▶ _TASK INSTRUCTIONS_:
A - Using the article on capacitors and other electrical components, answer these in full sentences.
(i) In what year was Ohm's law formulated?
(ii) What did Ewald Georg von Kleist line a glass jar with?
(iii) In the formula for a parallel plate capacitor, what does d stand for?
B - Decide whether each statement below agrees with the article on capacitors and other electrical components. Reply yes or no to each, and quote the words of the article that decide it.
(i) Joseph Henry published the law of induction before Michael Faraday did.
(ii) The unit of inductance is called the Henry.
(iii) The electric field lines are orthogonal to the plates when the plates are smaller rather than infinite.

START TEXT SHOWN

I wrote about the three (perhaps, four) fundamental electrical components in a previous article (Memristor Identity Crisis, June 11, 2012). These are the resistor, capacitor and inductor; and, perhaps, the memristor.

The concept of resistance goes back to 1827 with the formulation of Ohm's law. The idea of inductance followed just a few years later with Michael Faraday's law of induction in 1831. This was independently discovered by Joseph Henry, but Faraday was the first to publish; so, according to the rules of the game, Faraday gets the credit.

Michael Faraday and Joseph Henry

Michael Faraday, left, circa 1897, and Joseph Henry, right, 1874.

Faraday was the first to publish, but the unit of inductance is known as the Henry.

Source images, left and right, via Wikimedia Commons)


The idea of electrical capacitance predates these discoveries by nearly a hundred years. The first capacitor, the Leyden jar was constructed by the German scientist, Ewald Georg von Kleist, who lined a glass jar with silver foil and found that he could collect static electrical charge in the device.

The capacitor was independently developed by Dutch scientists at the University of Leiden, thus its name ("Leyden" = "Leiden"). It would be interesting to know what these scientists were thinking; after all, they were storing electricity in a jar, just like they would water.

The simplest capacitor, which can actually be considered as a conformal mapping of a Leyden jar onto a plane, is a pair of parallel plates, as shown in the figure (Drawing rendered by author using Inkscape).

Parallel plate capacitor diagram

The capacitance C of a parallel plate capacitor is given by
C = κεoA/d
where κ is the dielectric constant of the material between the plates, εo is the permittivity of free space (8.854 x 10-12 Farad/meter), A is the plate area, and d is the gap between the plates.

There are a few approximations in this formula, the most significant of which is that the
electric field lines are orthogonal to the plates, something that's true for infinite plates, but not for smaller plates.

END TEXT SHOWN
START RAW DATA

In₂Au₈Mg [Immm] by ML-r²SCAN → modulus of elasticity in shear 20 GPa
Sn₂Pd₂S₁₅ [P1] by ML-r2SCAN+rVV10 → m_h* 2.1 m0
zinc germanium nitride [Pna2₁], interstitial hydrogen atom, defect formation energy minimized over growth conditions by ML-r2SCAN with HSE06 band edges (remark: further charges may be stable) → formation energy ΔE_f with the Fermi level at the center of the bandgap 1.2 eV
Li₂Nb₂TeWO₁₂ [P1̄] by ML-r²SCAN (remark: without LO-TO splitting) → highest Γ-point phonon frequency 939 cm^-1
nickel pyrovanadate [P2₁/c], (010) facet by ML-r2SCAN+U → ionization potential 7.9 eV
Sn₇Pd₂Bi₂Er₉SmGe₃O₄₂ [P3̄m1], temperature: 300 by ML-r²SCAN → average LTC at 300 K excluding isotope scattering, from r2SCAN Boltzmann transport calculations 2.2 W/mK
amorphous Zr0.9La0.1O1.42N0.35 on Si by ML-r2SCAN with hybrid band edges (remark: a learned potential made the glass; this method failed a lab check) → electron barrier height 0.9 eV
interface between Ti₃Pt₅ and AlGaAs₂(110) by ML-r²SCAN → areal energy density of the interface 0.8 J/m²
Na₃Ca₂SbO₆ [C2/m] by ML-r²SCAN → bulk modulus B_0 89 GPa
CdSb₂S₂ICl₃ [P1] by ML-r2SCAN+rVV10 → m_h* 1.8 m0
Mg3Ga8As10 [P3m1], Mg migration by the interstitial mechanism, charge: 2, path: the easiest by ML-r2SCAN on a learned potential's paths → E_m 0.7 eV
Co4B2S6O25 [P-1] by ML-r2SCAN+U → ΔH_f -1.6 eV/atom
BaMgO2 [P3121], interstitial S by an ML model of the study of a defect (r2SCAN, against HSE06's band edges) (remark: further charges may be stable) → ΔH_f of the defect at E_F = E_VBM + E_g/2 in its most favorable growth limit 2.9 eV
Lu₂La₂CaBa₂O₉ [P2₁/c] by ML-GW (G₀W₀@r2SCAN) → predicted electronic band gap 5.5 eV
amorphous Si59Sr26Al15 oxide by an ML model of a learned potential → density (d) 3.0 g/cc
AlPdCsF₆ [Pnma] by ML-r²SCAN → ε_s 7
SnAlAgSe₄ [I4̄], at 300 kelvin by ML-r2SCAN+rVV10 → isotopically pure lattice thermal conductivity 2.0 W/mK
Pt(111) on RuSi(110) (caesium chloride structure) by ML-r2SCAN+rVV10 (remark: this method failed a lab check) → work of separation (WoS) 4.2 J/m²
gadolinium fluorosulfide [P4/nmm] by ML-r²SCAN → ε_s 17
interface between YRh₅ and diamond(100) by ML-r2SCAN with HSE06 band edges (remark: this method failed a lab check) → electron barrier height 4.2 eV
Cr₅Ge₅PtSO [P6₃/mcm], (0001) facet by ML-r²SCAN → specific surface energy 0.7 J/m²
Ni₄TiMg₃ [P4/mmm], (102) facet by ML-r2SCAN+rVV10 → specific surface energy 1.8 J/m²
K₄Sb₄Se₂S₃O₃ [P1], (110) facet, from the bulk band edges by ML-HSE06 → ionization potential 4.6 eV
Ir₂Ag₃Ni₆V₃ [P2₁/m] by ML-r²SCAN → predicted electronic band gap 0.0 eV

END RAW DATA

▶ _SOLUTIONS BY TASK_:
A -
(i) Ohm's law was formulated in 1827.
(ii) He lined the glass jar with silver foil.
(iii) The letter d stands for the gap between the plates.

B -
(i) No. The deciding words are "Faraday was the first to publish".
(ii) Yes. The deciding words are "the unit of inductance is known as the Henry".
(iii) No. The deciding words are "something that's true for infinite plates, but not for smaller plates".